▶ _EXERCISE SET_
a – In one to three sentences, explain why the Supreme Court's jurisdiction under Article 32 was invoked in the Sharafat Ali judgment, including the order that preceded this step.
b – Using the Sharafat Ali judgment, answer each of the following:
(i) On what date did the High Court of Judicature at Allahabad affirm the trial Judge's judgment?
(ii) How much imprisonment had the petitioner undergone, in years, months and days?
(iii) Who was heard as counsel for the petitioner?

▶ _TEXT BLOCK_
= Beginning of Section =

Sharafat Ali v. State Of Uttar Pradesh And Another

Sharafat Ali v. State Of Uttar Pradesh And Another

(Supreme Court Of India)

Writ Petition (Criminal) No 439 of 2021 | 10-02-2022

Dr Dhananjaya Y Chandrachud, J

1. The jurisdiction of this Court has been invoked under Article 32 of the Constitution for the enforcement of the right under Article 21 of the Constitution, following an order dated 30 July 2021 rejecting the application of the petitioner for premature release.

2. The petitioner has been convicted for an offence punishable under Section 302 read with Section 34 of the Indian Penal Code 1860 (“IPC”) on 17 January 2005 and sentenced to life imprisonment. The judgment of the trial Judge was affirmed in appeal by the High Court of Judicature at Allahabad on 3 June 2016. The Special Leave Petition under Article 136 of the Constitution was dismissed by this Court on 20 April 2018.

3. The petitioner had undergone 17 years, 9 months and 26 days of imprisonment and submitted an application for premature release. The application for premature release was rejected on 30 July 2021. The order communicating the rejection of the application which has been passed by the State government records that the District Magistrate and the Superintendent of Police Amethi had in their report stated that if the petitioner is released prematurely, the possibility that this may cause resentment among the side of the victim cannot be ruled out nor can the possibility of an offence being committed again by the petitioner be excluded. The order also states that the petitioner has an “extremist nature” and the presence of bitterness among the parties cannot be denied.

4. Notice was issued in the petition on 8 November 2021, in pursuance of which a counter affidavit has been filed on behalf of the State of Uttar Pradesh.

5. We have heard Mr K L Janjani, counsel for the petitioner and Mr Ardhendu Mauli Kumar Prasad, Additional Advocate General for the State of Uttar Pradesh.

= End of Section =

▶ _RECORD SET_
= Beginning of Section =

{"formula": "(10-11)-oriented rhombohedral AgAu3Bi2 surface", "sg": "R-3m, #166", "xc": "r2SCAN+rVV10", "surface energy σ [J m-2]": 0.95}
{"formula": "AsS3", "sg": "I213", "case": "(321) surface", "xc": "r2SCAN+rVV10", "remark": "perhaps lowered by a distortion", "surface energy σ [J m-2]": 0.40}
{"formula": "Hf2Zr4AgHg", "sg": "Pmmm", "case": "(111) surface", "xc": "r2SCAN+rVV10", "surface energy σ [J m-2]": 2.04}
{"formula": "FeNb2O3", "sg": "P4/mmm", "case": "(210) surface", "xc": "GGA-PBEsol", "surface energy σ [J m-2]": 1.70}
{"formula": "sperrylite (PtAs2)", "case": "(201) surface plane", "xc": "r²SCAN", "remark": "may be polar", "surface energy σ [J m-2]": 1.53}
{"formula": "CoAl7O12", "sg": "R-3", "case": "(10-11) surface, no spin", "xc": "r²SCAN", "surface energy σ [J m-2]": 1.97}
{"formula": "Ge7PoO16", "sg": "P2", "case": "(11-1) surface", "xc": "r²SCAN", "surface energy σ [J m-2]": 0.46}
{"formula": "tetragonal SrCa4O4(O2)", "sg": "I4/mmm, #139", "case": "(110) surface plane", "xc": "r²SCAN", "surface energy σ [J m-2]": 0.70}
{"formula": "InTh5Te4", "sg": "P2/m", "case": "(11-5) surface", "xc": "r2SCAN+rVV10", "surface energy σ [J m-2]": 1.07}
{"formula": "NiPd3Be4", "sg": "P4/mmm", "case": "(103) surface, no spin", "xc": "r²SCAN", "surface energy σ [J m-2]": 2.03}
{"formula": "(311)-oriented Heusler Ru2VGa surface", "xc": "r2SCAN+rVV10", "surface energy σ [J m-2]": 3.43}
{"formula": "(0001)-oriented rhombohedral Hf2GeTe2 surface", "sg": "R-3m, #166", "xc": "r²SCAN", "surface energy σ [J m-2]": 0.06}
{"formula": "(100)-oriented cubic Mo6Ni16Si7 surface", "sg": "Fm-3m, #225", "case": "no spin", "xc": "r²SCAN", "surface energy σ [J m-2]": 2.47}
{"formula": "(11-1)-oriented monoclinic Cd15Zn16HfSiTe31 surface", "sg": "Cm, #8", "xc": "r²SCAN", "surface energy σ [J m-2]": 0.28}
{"formula": "iridarsenite (IrAs2)", "case": "(100) surface plane", "xc": "r2SCAN+rVV10", "surface energy σ [J m-2]": 1.48}
{"formula": "(001)-oriented monoclinic InSnF7 surface", "sg": "P2_1, #4", "xc": "r2SCAN+rVV10", "surface energy σ [J m-2]": 0.29}
{"formula": "Hf2Co", "sg": "Fd-3m", "case": "(111) surface, no spin", "xc": "r²SCAN", "remark": "perhaps lowered by a distortion", "surface energy σ [J m-2]": 2.01}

= End of Section =

▶ _SOLUTION LIST_
a – The jurisdiction was invoked for the enforcement of the right under Article 21 of the Constitution. This followed an order dated 30 July 2021 rejecting the petitioner's application for premature release.

b –
(i) 3 June 2016
(ii) 17 years, 9 months and 26 days
(iii) Mr K L Janjani